If you understand my meaning please feel free to edit my question. I am only starting at logic so I don't know how to state it formally.
Solution 1:
There is indeed an ordinal interpretation of Friedman's block subsequence theorem; however, the associated ordinal is not between $\varepsilon_0$ and $\Gamma_0$; it is $\omega^{\omega^\omega}$. More precisely, k-labelled sequences have ordinal $\omega^{\omega^{k-1}}$. Friedman's block subsequence theorem is provable in the theory $I\Sigma_3$ but not the theory $I\Sigma_2$; the latter has poof theoretic ordinal $\omega^{\omega^\omega}$.
The ordering on sequences of order type $\omega^{\omega^\omega}$ is as follows:
1-labelled sequences are determined by their length, i.e. 1 < 11 < 111 ... .
Assume now that have ordered k-labelled sequences; we will now order k+1-labelled sequences. Let S and T be two k+1-labelled sequences. If one of S or T has more appearances of k+1 than the other, that sequence will be considered greater. Otherwise, suppose both S and T have n appearances of k+1; express S and T as
$S = S_0$ k+1 $S_1$ k+1 ... k+1 $S_n$
$T = T_0$ k+1 $T_1$ k+1 ... k+1 $T_n$
where the $S_i$ and $T_i$ are k-labelled sequences. Compare the $S_i$ and the $T_i$ lexicographically, i.e. first compare $S_0$ to $T_0$, then $S_1$ to $T_1$, etc. For the smallest $i$ for which $S_i$ and $T_i$ differ, if $S_i > T_i$, then $S > T$; if $S_i < T_i$, then $S < T$. This defines the ordering.

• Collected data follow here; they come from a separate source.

First-principles data

* 400 °C-annealed ZnTe with a CdTe content of 10% and phosphorus doping of 10^19 cm⁻³ (growth conditions: 750 °C, anion share 0.15, 10^0 bar hydrogen): our DFT code (r2SCAN) log10 of the hole concentration in cm⁻³ 19.00, acceptor transition level relative to the VBM 0.0452 eV, log₁₀ of the charge carried by compensating defects in e per cm³ 13.11, supersaturation Δμ -0.502 eV
* SnS:Li (10% SnSe, [Li] = 10^17 cm⁻³, growth temperature 400 °C, anion share 1): our DFT code (r2SCAN) log10 of the hole concentration in cm⁻³ 19.78
* annealed Ga-doped Ge (Ga content 10^19.92 cm⁻³, growth temperature 720 °C, hydrogen pressure during growth 10^−1 bar, annealing temperature 300 °C): VASP (PBEsol with hybrid band edges) log10 of the hole concentration in cm⁻³ 19.92, acceptor transition level relative to the VBM 0.00817 eV, log₁₀ of the charge carried by compensating defects in e per cm³ 12.18, supersaturation Δμ -0.353 eV
* Al-doped 4H-SiC (10^20.2 cm⁻³) grown at 1600 °C with an anion share of 1: VASP (PBEsol) log10 of the hole concentration in cm⁻³ 19.77, log₁₀ of the charge carried by compensating defects in e per cm³ 16.05, supersaturation Δμ 0.0584 eV
* MoS₂ (dopant: Nb, doping density: 10^20.55/cm³, growth: 1100 °C at anion share 0.8): our DFT code (r2SCAN) log10 of the hole concentration in cm⁻³ 20.55, acceptor transition level relative to the VBM 0.0980 eV, supersaturation Δμ -0.246 eV
* beryllium-doped c-BN grown at 1700 °C (anion share 1) with a doping level of 10^19.5 cm⁻³: our DFT code (r2SCAN) log10 of the hole concentration in cm⁻³ 18.99, acceptor transition level relative to the VBM 0.174 eV, supersaturation Δμ -0.240 eV
* Si with 30% Ge, doped with 10^15.4 cm⁻³ Zn, grown at 700 °C: our DFT code (r2SCAN) log10 of the hole concentration in cm⁻³ 15.52, supersaturation Δμ -0.0610 eV
* GaAs, doped with 10^20.7 cm⁻³ Be and 10^18.2 cm⁻³ Te, grown at 900 °C with anion share 0.77: VASP (PBEsol) log10 of the hole concentration in cm⁻³ 20.70, log10 dopant solubility [cm^-3] 20.84, supersaturation Δμ -0.110 eV
* (B, Sn)-codoped Si (N_B = 10^20.12 cm⁻³, N_Sn = 10^19.1 cm⁻³, T_growth = 800 °C): VASP (PBEsol) log10 of the hole concentration in cm⁻³ 20.12, log10 dopant solubility [cm^-3] 19.46, supersaturation Δμ 0.203 eV
* GaSe, doped with 10^17 cm⁻³ Cd, grown at 750 °C with anion share 1: HSE06 defect energies in mass action log10 of the hole concentration in cm⁻³ 15.79, log₁₀ of the charge carried by compensating defects in e per cm³ 14.04, log10 dopant solubility [cm^-3] 16.74, supersaturation Δμ 0.0967 eV
* CuI:Li (20% CuBr, [Li] = 10^16.5 cm⁻³, growth temperature 240 °C, anion share 0.81): HSE (33% exact exchange) defect energies in mass action log10 of the hole concentration in cm⁻³ 19.93
* InP, doped with 10^19.25 cm⁻³ Mg, grown at 1000 °C with anion share 0.65: HSE (33% exact exchange) defect energies in mass action log10 of the hole concentration in cm⁻³ 18.44, log10 dopant solubility [cm^-3] 19.80, supersaturation Δμ -0.0978 eV
* ZnTe (dopant: P, doping density: 10^19.3/cm³, growth: 1000 °C at anion share 0.23): our DFT code (r2SCAN) log10 of the hole concentration in cm⁻³ 19.30, supersaturation Δμ -0.624 eV
* WS2, doped with 10^20.6 cm⁻³ Ta, grown at 950 °C with anion share 0.3: our DFT code (r2SCAN) log10 of the hole concentration in cm⁻³ 20.60, supersaturation Δμ -0.0864 eV
* 400 °C-annealed GaAs with an InAs content of 50% and zinc doping of 10^19.85 cm⁻³ (growth conditions: 500 °C, anion share 0.7, 10^−1 bar hydrogen): VASP (PBEsol with hybrid band edges) log10 of the hole concentration in cm⁻³ 19.38, acceptor transition level relative to the VBM 0.0192 eV, log₁₀ of the charge carried by compensating defects in e per cm³ 19.26, supersaturation Δμ 0.0536 eV
* GaSb (dopant: Mg, doping density: 10^18.15/cm³, growth: 700 °C at anion share 0.45): VASP (PBEsol with hybrid band edges) log10 of the hole concentration in cm⁻³ 18.65, log₁₀ of the charge carried by compensating defects in e per cm³ 15.53, supersaturation Δμ -0.377 eV
* WSe₂ (dopant: Nb, doping density: 10^19/cm³, growth: 1100 °C at anion share 0.75): HSE06 defect energies with mass action log10 of the hole concentration in cm⁻³ 18.17, log10 dopant solubility [cm^-3] 21.03, supersaturation Δμ -1.20 eV
* GaP (dopant: Be, doping density: 10^18.3/cm³, growth: 900 °C at anion share 0): HSE (33% exact exchange) defect energies in mass action log10 of the hole concentration in cm⁻³ 18.18
* crystal of silicon grown at 720 °C with boron impurities at a density of 10^18 cm⁻³: HSE (25% exact exchange in Si, 33% in Ge) defect energies with mass action log10 of the hole concentration in cm⁻³ 17.95, log10 dopant solubility [cm^-3] 18.42, supersaturation Δμ -0.129 eV
* WS₂:Nb (12% WSe₂, [Nb] = 10^20.6 cm⁻³, growth temperature 1000 °C, anion share 0.75): HSE06 defect energies with mass action log10 of the hole concentration in cm⁻³ 20.60, supersaturation Δμ -0.00330 eV
* SnSe doped to 10^18 cm⁻³ with sodium, grown at 550 °C in 10^−2 bar of hydrogen with the anion chemical potential a fraction 1 of the way from the anion-poor to the anion-rich limit, and subsequently annealed at 250 °C: VASP (PBEsol with hybrid band edges) log10 of the hole concentration in cm⁻³ 19.22, log₁₀ of the charge carried by compensating defects in e per cm³ 14.6, supersaturation Δμ -0.530 eV
* lithium-doped CuI with a dopant concentration of 10^15.5 cm⁻³, grown at 350 °C with anion share 0.4 and a hydrogen partial pressure of 10^0 bar: VASP (PBEsol with hybrid band edges) (remark: hydrogen from H2 or its compound with the anion, whichever gives it the lower chemical potential) log10 of the hole concentration in cm⁻³ 18.59, acceptor transition level relative to the VBM 0.150 eV, log10 dopant solubility [cm^-3] 21.43, supersaturation Δμ -0.734 eV
* ZnTe (dopant: As, doping density: 10^17/cm³, growth: 1000 °C at anion share 0.5): our DFT code (r2SCAN) log10 of the hole concentration in cm⁻³ 18.58, acceptor transition level relative to the VBM 0.0447 eV, log10 dopant solubility [cm^-3] 20.23, supersaturation Δμ -1.22 eV
* Cu₂O (dopant: Mg, doping density: 10^20.5/cm³, growth: 1100 °C at anion share 0.65): our DFT code (r2SCAN) log10 of the hole concentration in cm⁻³ 20.40, acceptor transition level relative to the VBM 0.145 eV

Now I will demostrate that k-labelled sequences have order type $\omega^{\omega^{k-1}}$. Clearly, 1-labelled sequences have order type $\omega = \omega^{\omega^{1-1}}$. Suppose that we have proven that k-labelled sequences have order type $\omega^{\omega^{k-1}}$. Let S be a k+1 labelled sequence, and express S as
$S = S_0$ k+1 $S_1$ k+1 ... k+1 $S_n$.
where the $S_i$ represent k-labelled sequences. Let $\alpha_i$ be the ordinals representing $S_i$. We have $\alpha_i < \omega^{\omega^{k-1}}$ for all $i$. Then $S$ will be associated with the ordinal
$\omega^{\omega^{k-1}n} (1+\alpha_0) + \omega^{\omega^{k-1}(n-1)} \alpha_1 + \ldots + \omega^{\omega^{k-1}} \alpha_{n-1} + \alpha_n$.
I leave it to the reader to show that this association will yield the same ordering as our previously defined ordering. This identifies k+1-labelled sequences with ordinals up to $\omega^{\omega^{k}}$, as desired.
Friedman's n(k) grows at a rate similar to that of $H_{\omega^{\omega^{\omega}}}(k)$ in the Hardy hierarchy, which is equal to $F_{\omega^{\omega}}(k)$ in the fast-growing hierarchy; you lose an $\omega$ when converting to the fast-growing hierarchy.
Solution 2:
According to the end of section 5 of Friedman's paper
http://www.math.osu.edu/~friedman.8/pdf/finiteseq10_8_98.pdf
$n(k)$ is situated at level $\omega^\omega$ of the extension of the hierarchy of primitive recursive functions past $\omega$. In computational terms he cites earlier papers showing that this level of the hierarchy contains (and is exhausted by) something called "nested multiple recursive functions". Based on this I would guess that the answer is along the following lines, and is far below $\epsilon_0$:
proving that $n(k)$ is finite for all $k$ is equivalent (over PRA) to proving ${\omega^\omega}$ is well ordered (or the same idea with a stack of $3$ or $4$ $\omega$'s)
there is a natural subsystem of PA (extending PRA) that can prove, for any nested multiple recursive function, that the function is total
the proof theoretic ordinal of this system is $\omega^{\omega^{\dots \omega}}$, where the exponential tower has between $2$ and $4$ $\omega$'s
there is a restriction of the $\epsilon_0$ ordinal notation, such as limiting the depth or width of some of the trees to a small value (such as $3$ or $4$ or $5$) that gives a natural graphic notation for the ordinals up to the one you want.